I have found myself cornered, so here we go.
Context
I need to produce a fingerprint hash code for object diffing. Comparing the hashes of two sets of objects will need to tell me if there are identical objects with the same hash.
The fingerprint hash must be platform-independent. So I went for MD5 hashing.
I am working with a large Object model code base that is out of my control. All types that I will be passed for this fingerprinting can not be modified by me. I cannot add attribute or constructors or modify anything. That does not exclude that the types will change in the future. So any approach must be programmatic -- I cannot just create a Surrogate class to avoid the problem; at least, not manually.

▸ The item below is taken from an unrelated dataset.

0.44, 2.37, 0.61], ["Si", 2.61, -0.62, -0.88], ["N", -2.18, -2.01, 0.65], ["N", 1.87, -0.12, -2.38], ["Si", -2.06, -1.02, 2.08], ["N", 0.42, 2.29, -2.39]]}, "notes": {"on all the methods": ["These values are for this defect alone, spread at random, with no clusters or precipitates. The higher concentrations may be far more than the crystal can dissolve.", "A charged defect comes with free carriers or with other defects that balance its charge, and their own scattering is left out, as is any heat that carriers conduct. For a shallow dopant, the free carriers can scatter more than the dopant does.", "The charge's pull on the ions is included only within the supercell. In 16 tests in r²SCAN, carrying it on to 11 Å by Coulomb's law typically raised the added resistivity by about 10% (from −4 to +21%), so it's probably a little low here, unless other charges screen that pull. The rates at the lowest frequencies typically rose by half, and at most nearly threefold, while some others fell. So a weak peak in the rates can come from that cut-off.", "In r²SCAN the guest has moved 0.8 Å off the site of the Si that it replaces, so it isn't a plain substitution.", "Spin–orbit coupling is left out.", "In r²SCAN, the added resistivity at 1e20 per cm³ changes by 0.22% on the coarser mesh of wavevectors, by relaxation times, and by 0.5% if the second neighbours' own force constants come from the strain alone.", "At 1e21 per cm³, much of the conductivity by relaxation times (56% in r²SCAN, 56% in HSE06 and 52% in PBEsol) is our extrapolation to longer waves than the mesh holds, so the bulk values from that concentration up are rough. Such waves travel far, and a thin or fine-grained sample would conduct less.", "Our conductivity of pure β-Si3N4 is about twice the measured one in r²SCAN and HSE06, and 1.5 times in PBEsol. Li and others (1999) found 69 W/(m K) across c and 180 along it, in single grains of a ceramic, and Tatsumi, Togo and Tanaka (arXiv:1612.08480), who quote that, calculated nearly the same. We haven't explained the gap, though fresh force constants in PBEsol gave our own value again within 5%. So our conductivities, and the shares by which defects lower them, may be much too high.", "The pure crystal's own force constants and scattering rates were calculated once beforehand, in 522 core-hours, which the runs below leave out.", "VASP prints its BRMIX warning once in a charged cell's first, rough run, since that starts from neutral atoms' density. That one is harmless."]}, "run_times": ["r²SCAN relaxation in VASP (84 atoms): 642 s on 16 vCPUs (AMD EPYC).", "r²SCAN force constants in VASP, 3 runs (84 atoms): 1,626 to 4,897 s each on 16 vCPUs (AMD EPYC).", "the change in the force constants, and the supercell's stability, 4 runs: 2 s each on 4 vCPUs (AMD EPYC, Intel Xeon).", "r²SCAN relaxation in VASP (210 atoms): 1,246 s on 32 vCPUs (AMD EPYC).", "r²SCAN force constants in VASP, 8 runs (210 atoms): 1,096 to 2,339 s each on 32 vCPUs (AMD EPYC).", "the T-matrix, and the Boltzmann equation in phono3py, 3 runs: 157 to 172 s each on 16 vCPUs (AMD EPYC, Intel Xeon).", "HSE06 relaxation in VASP (84 atoms): 583 s on 16 vCPUs (AMD EPYC).", "HSE06 force constants in VASP, 4 runs (84 atoms): 1,730 to 2,438 s each on 16 vCPUs (AMD EPYC, Intel Xeon).", "PBEsol relaxation in VASP (84 atoms): 248 s on 16 vCPUs (Intel Xeon).", "PBEsol force constants in VASP (84 atoms): 1,460 s on 16 vCPUs (AMD EPYC)."]}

However, performance is not a concern, so reflection has complete green-light.
In addition, I will need to be able to control the exclusion of properties from the hashing. If I exclude a certain property, two object that have all the properties identical to each other except that one will still need to get the same hash.
Issue: serializing to Byte[]
with hands tied on the legacy code
MD5 hashing requires the object to be Serialised in Byte[].

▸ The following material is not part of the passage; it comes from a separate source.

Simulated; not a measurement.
{"formula": "Rb3BaCe2S6", "space_group": "C2/m", "property": "magnetic ground state among collinear orders", "method": {"name": "r²SCAN+rVV10", "program": "dft", "known_error": "On compounds of Ce, Yb and the actinides in our tests, it told rightly whether a magnet has a net moment or is an antiferromagnet in 29 of 41, and gave moments to 30 of 43 that have no magnetic order. Its competing phases and elements may have used any of our builds. Put on one zero, their energies agreed within 0.13 meV per atom in nine of ten, but about one magnetic run in fifty ended in another state."}, "notes": ["The moments are spins alone, and a site's is that within a sphere whose radius is about 0.4 of its atom's shortest bond.", "r²SCAN leaves the 4f electron of trivalent Ce at the Fermi level, which can make an insulator a metal. A partly filled 4f shell has several states in r²SCAN, and a calculation can end in one that is up to 0.1 eV per atom above the lowest.", "r²SCAN+rVV10 can give a metal moments that are too large, or that the real one lacks, and can choose the wrong order.", "The moment on Ce is the spin alone, without the orbital moment, which opposes the spin and is usually larger."], "caution": "Some of these results are doubtful; see the notes after them.", "values": {"magnetic_order": "antiferromagnetic", "kind_of_order_is_decided_in_this_method": false, "net_moment_μB_per_formula_unit": 0.0, "site_moments_μB": {"Ce": [0.56, -0.56]}, "list_of_orders": [{"order": "the ground state's order (spins opposed in none of the Ce–Ce pairs at 4.29 Å, all at 4.32 Å and all at 7.97 Å)", "energy_meV_per_magnetic_atom": -62}, {"order": "spins opposed in none of the Ce–Ce pairs at 4.29 Å, all at 4.32 Å and none at 7.97 Å", "energy_meV_per_magnetic_atom": -62}, {"order": "spins opposed in half of the Ce–Ce pairs at 4.29 Å, none at 4.32 Å and half at 7.97 Å", "energy_meV_per_magnetic_atom": -62}, {"order": "spins opposed in half of the Ce–Ce pairs at 4.29 Å, all at 4.32 Å and none at 7.97 Å", "energy_meV_per_magnetic_atom": -62}, {"order": "spins opposed in all of the Ce–Ce pairs at 4.29 Å, none at 4.32 Å and none at 7.97 Å", "energy_meV_per_magnetic_atom": -62}, {"order": "parallel spins", "energy_meV_per_magnetic_atom": 0}]}, "structure": {"cell": {"a": 7.453, "b": 12.905, "c": 7.986, "beta": 108.26}, "sites": [["Rb", "2a", 0, 0, 0], ["Rb", "4g", 0, 0.3406, 0], ["Ba", "2d", 0, 0.5, 0.5], ["Ce", "4h", 0, 0.1675, 0.5], ["S", "4i", 0.2024, 0, 0.6986], ["S", "8j", 0.2496, 0.3175, 0.7009]], "relaxed_in": "r²SCAN+rVV10", "starting_structure": "a calculated one from the Alexandria database"}, "ground_state": {"method": "r²SCAN+rVV10", "program": "dft", "energy_above_hull_meV_per_atom": 0}, "notes_on_the_results": {"notes": ["By their coarse meshes of k-points, the list's energies can be several meV off.", "The magnetic order is undecided, since the states that were compared may fill their orbitals differently. The values are for the one that ends lowest. Spins are parallel out to 4.29 Å, and opposed in all of the Ce–Ce pairs at 4.32 Å.", "This is the lowest state found from 13 collinear starts. The list's distances and energies, per Ce, are from rougher runs with fewer k-points, on the structure relaxed from parallel spins. With the full k-points, and relaxed only where that promised a gain, this state lies 62 meV per Ce below parallel spins. Relaxing this order promised next to no gain, so its structure is the one to which the parallel start relaxed. The list leaves out further states, from −62 up.", "In our runs on such 4f spins, the parallel order and the best opposed one mostly lie within a few meV, so a difference this large probably comes from another filling of the 4f orbitals. So the order is in doubt.", "The ground state's Fermi level lies less than 0.1 eV above a gap of about 1.3 eV, with 2 electrons between them for every 24 atoms, and less than 0.1 eV below a gap of about 0.6 eV, with 2 holes between them for every 24 atoms."]}}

The serialisation requires the class to be marked as [Serializable]
. Which I cannot add to the legacy code, and naturally it can not be added at runtime either.
So I went for protobuf-net
.
Protobuf rightly fails when encountering types that implement an interface with Getter-only auto-properties:
public interface ISomeInterface
{
double Vpy { get; }
double Vy { get; }
double Vpz { get; }
...
}
Being this Interface implemented by many types, using Surrogates seems also a no-go (impractical, non maintainable).
I would just need to serialize, not to deserialize, so I don't see why the limitation of protobuf-net in this case. I understand protobuf-net would not be able to round-trip if needed, but I don't need to round-trip!
Question
Am I really cornered? Is there any alternative?
My code
As I said, this works perfectly but only if the objects do not have any property (or nested property) that is a type with a Getter-only auto property.
public static byte[] ToByteArray(this object obj, List<PropertyInfo> exclusionsProps = null)
{
if (exclusionsProps == null)
exclusionsProps = new List<PropertyInfo>();
// Protobuf-net implementation
ProtoBuf.Meta.RuntimeTypeModel model = ProtoBuf.Meta.TypeModel.Create();
AddPropsToModel(model, obj.GetType(), exclusionsProps);
byte[] bytes;
using (var memoryStream = new MemoryStream())
{
model.Serialize(memoryStream, obj);
bytes = memoryStream.GetBuffer();
}
return bytes;
}
public static void AddPropsToModel(ProtoBuf.Meta.RuntimeTypeModel model, Type objType, List<PropertyInfo> exclusionsProps = null)
{
List<PropertyInfo> props = new List<PropertyInfo>();
if (exclusionsProps != null)
props.RemoveAll(pr => exclusionsProps.Exists(t => t.DeclaringType == pr.DeclaringType && t.Name == pr.Name));
props
.Where(prop => prop.PropertyType.IsClass || prop.PropertyType.IsInterface).ToList()
.ForEach(prop =>
{
AddPropsToModel(model, prop.PropertyType, exclusionsProps); //recursive call
}
);
var propsNames = props.Select(p => p.Name).OrderBy(name => name).ToList();
model.Add(objType, true).Add(propsNames.ToArray());
}
Which I will then use as such:
foreach (var obj in objs)
{
byte[] objByte = obj.ToByteArray(exclusionTypes);
using (MD5 md5Hash = MD5.Create())
{
string hash = GetMd5Hash(md5Hash, objByte);
Console.WriteLine(obj.GetType().Name + ": " + hash);
}
}